→ WHAT TO PRODUCE:
In your reply, write out the records exactly, each line intact.

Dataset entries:

InGa5As6 (P3m1)

InGa5As6 was modelled from InGa5N6 (P3m1; itself made from GaN by substitution) by replacing N by As.

Method
Quantum ESPRESSO relaxed the cell in PBEsol, with GBRV 1.5 ultrasoft PBEsol pseudopotentials, cutoffs of 50 Ry for the orbitals and 400 Ry for the density, and Gaussian smearing of 0.02 eV. That geometry also served for SCAN (VASP). A copy was also relaxed with the machine-learned potential PET-OMAD-S.

Computing times, on virtual CPUs of a shared server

→ EXPECTED OUTPUT:
InGa5As6 (P3m1)

InGa5As6 was modelled from InGa5N6 (P3m1; itself made from GaN by substitution) by replacing N by As.

Method
Quantum ESPRESSO relaxed the cell in PBEsol, with GBRV 1.5 ultrasoft PBEsol pseudopotentials, cutoffs of 50 Ry for the orbitals and 400 Ry for the density, and Gaussian smearing of 0.02 eV. That geometry also served for SCAN (VASP). A copy was also relaxed with the machine-learned potential PET-OMAD-S.

Computing times, on virtual CPUs of a shared server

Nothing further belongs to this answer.